Monday, 24 April 2017

Caister Marconi radio station makes nearly 200 contacts



Right: Rodney G0CBO and Kim G4WUG contact another other 
radio amateur with Morse code from GB0CMS at 
Caister Lifeboat on International Marconi Day.





















Members of the Norfolk Amateur Radio Club (NARC) managed to contact 193 other radio amateurs in 31 different countries on Saturday 22nd April 2017 when they took part in the annual International Marconi Day at the Caister Lifeboat Visitor Centre to mark the inventor's birthday.

Using the call GB0CMS and a mixture of Morse code, telephony (speech) and data (PSK), contacts were made with other radio amateurs across the UK, Europe, Australia and the USA.

Notable contacts were with other special Marconi stations in the UK, Italy, and Ireland.

NARC ran the all-day special event station at Caister Lifeboat to commemorate the village's original Marconi Wireless Station, which was established at Caister in 1900. The station was in a house in the High Street known as Pretoria Villa and its original purpose was to communicate with ships in the North Sea and the Cross Sands lightship.

On Saturday, the closest to Guglielmo Marconi's birthday, stations around the world are set up at sites with historical links to the inventor's work. These include Poldhu in England; Cape Cod Massachusetts; Glace Bay, Nova Scotia; Villa Griffone, Bologna, Italy and many others.
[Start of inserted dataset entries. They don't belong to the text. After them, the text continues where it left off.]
Surrogate-model predictions

Calculations on hexagonal Zr(10-11) on a rhombohedral SrZrN2(10-14) substrate with ML-predicted r²SCAN+rVV10 (remark: this method failed a lab check: work of separation) yield a work of separation (WoS) of 2 J/m^2.

With ML-predicted r²SCAN+rVV10, we obtain for bcc Mo(110) on a cubic Ni3Ge(111) substrate a work of separation (WoS) of 4.85 J/m^2.

With ML-predicted r²SCAN+rVV10, we obtain for cubic PrB6(111) on a rhombohedral Ti8C5(0001) substrate a work of separation (WoS) of 3.95 J/m^2.

With ML-predicted r²SCAN+rVV10, we obtain for trigonal CaMg2Sb2(0001) on a MoSi2-type OsAl2(001) substrate a work of separation (WoS) of 1.26 J/m^2.

Calculations on cubic HoTl(100) on a cubic BaZrO3(100) substrate with ML-predicted r²SCAN+rVV10 (remark: this method failed a lab check: work of separation) yield a work of separation (WoS) of 2.26 J/m^2.

Calculations on C15 ScNi2(100) on a trigonal GaAsO4(01-12) substrate with ML-predicted r²SCAN+rVV10 (remark: this method failed a lab check: work of separation) yield a work of separation (WoS) of 2.82 J/m^2.

With ML-predicted r²SCAN+rVV10, we obtain for tetragonal CoGa3(100) on a tetragonal MgF2(110) substrate (remark: this method failed a lab check: work of separation) a work of separation (WoS) of 0.58 J/m^2.

Calculations on Cmcm Hf3AlN(001) on Fm-3m AcH2(110) with ML-predicted r²SCAN+rVV10 yield a work of separation (WoS) of 1.8 J/m^2.

Calculations on tetragonal Pd4S(001) on a cubic YIr2(110) substrate with ML-predicted r²SCAN+rVV10 yield a work of separation (WoS) of 4.09 J/m^2.

Calculations on cubic AlP(110) on a perovskite CaSnO3(100) substrate with ML-predicted r²SCAN+rVV10 yield a work of separation (WoS) of 2.08 J/m^2.

With ML-predicted r²SCAN+rVV10, we obtain for orthorhombic MgTi2O5(110) on a rhombohedral Ga2O3(01-12) substrate a work of separation (WoS) of 1.55 J/m^2.

Calculations on 1T-PtTe2(0001) on a L12 VIr3(111) substrate with ML-predicted r²SCAN+rVV10 yield a work of separation (WoS) of 1.97 J/m^2.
Estimates for ideal, clean interfaces

According to ML-estimated r2SCAN+rVV10, ZrB12(111) [Fm-3m] covered by Au(111) [Fm-3m] has an ideal work of separation of 2.89 J m⁻².

According to ML-estimated r2SCAN+rVV10, Sr(111) on AlF3(01−12) (rhombohedral trifluoride structure) (remark: this method failed a lab check: a work of adhesion's change between two substrates) has an ideal work of separation of 0.9 J m⁻².

At the ML-estimated r2SCAN+rVV10 level, CuGaS2(101) [I-42d] covered by Cd(0001) [P6_3/mmc] (remark: this method failed a lab check: work of separation) shows an ideal work of separation of 0.65 J m⁻².

At the ML-estimated r2SCAN+rVV10 level, Cmcm DyCl3(010) on R-3m Cs2O(0001) shows an ideal work of separation of 0.46 J m⁻².

According to ML-estimated r2SCAN+rVV10, NiB(110) [Cmcm] covered by Ni3Si(110) [Pm-3m] has an ideal work of separation of 4.99 J m⁻².

At the ML-estimated r2SCAN+rVV10 level, Ag3Sn(001) [Pmmn] covered by TiW(110) [Fd-3m] [bcc (110)] shows an ideal work of separation of 2.94 J m⁻².

According to ML-estimated r2SCAN+rVV10, K2O(110) [Fm-3m] covered by Pd2B(010) [Pnnm] (remark: this method failed a lab check: work of separation) has an ideal work of separation of 1.62 J m⁻².

According to ML-estimated r2SCAN+rVV10, InTaO4(110) [P2/c] covered by InP(110) [F-43m] has an ideal work of separation of 0.8 J m⁻².

At the ML-estimated r2SCAN+rVV10 level, Bi2O2Se(103) [I4/mmm] covered by CsCl(110) [Pm-3m] shows an ideal work of separation of 0.43 J m⁻².

At the ML-estimated r2SCAN+rVV10 level, AlSb(110) [F-43m] covered by CaTe(100) [Fm-3m] shows an ideal work of separation of 0.26 J m⁻².

At the ML-estimated r2SCAN+rVV10 level, Ca(111) [Fm-3m] covered by NbP(101) [I4_1md] shows an ideal work of separation of 2.95 J m⁻².

According to ML-estimated r2SCAN+rVV10, Fm-3m CaTe(100) on I4/mmm Ca4Bi2O(001) has an ideal work of separation of 0.94 J m⁻².

According to ML-estimated r2SCAN+rVV10, Li(110) [Im-3m] covered by PtSn2(110) [Fm-3m] has an ideal work of separation of 1.71 J m⁻².

According to ML-estimated r2SCAN+rVV10, PbTe(111) [Fm-3m] covered by TiIr3(111) [Pm-3m] (remark: this method failed a lab check: work of separation) has an ideal work of separation of 1.8 J m⁻².

At the ML-estimated r2SCAN+rVV10 level, CaMoO4(112) [I4_1/a] covered by Sb(01-15) [R-3m] (remark: this method failed a lab check: work of separation) shows an ideal work of separation of 0.33 J m⁻².

At the ML-estimated r2SCAN+rVV10 level, LiGa(100) [Fd-3m] covered by Ir4Si5(001) [P2_1/m] shows an ideal work of separation of 2.34 J m⁻².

Visitors to the station including many other local radio amateurs and members of the public.

Steve G0KYA, who organised the event, said: “Conditions weren’t brilliant due to the effects of a solar coronal hole, but we started off by talking to Ian VK3MO, an amateur near Melbourne, Australia on SSB.

“We then went on to make contacts with other radio enthusiasts all over Europe and as far as North Carolina, USA using speech, PSK and Morse code.

“New this year was CW operation on 30m, which proved very effective with long runs into Europe using a new prototype end fed half wave antenna (EFHW). We also had the club IC-7300 running on 40m, which worked well but highlighted a few things we need to check, such as the overload light flashing when the other station was on 30m and we tried to work on 20m.”

“My thanks to everyone who helped on the day and to to Caister Lifeboat for letting us set up the station.”

The equipment used was 100W from an Icom IC-756 Pro3 (30/20m) and Icom IC-7300 (40m). Antennas were a W5GI dipole on 40m and G0KYA's monoband end-fed half-wave verticals for HF.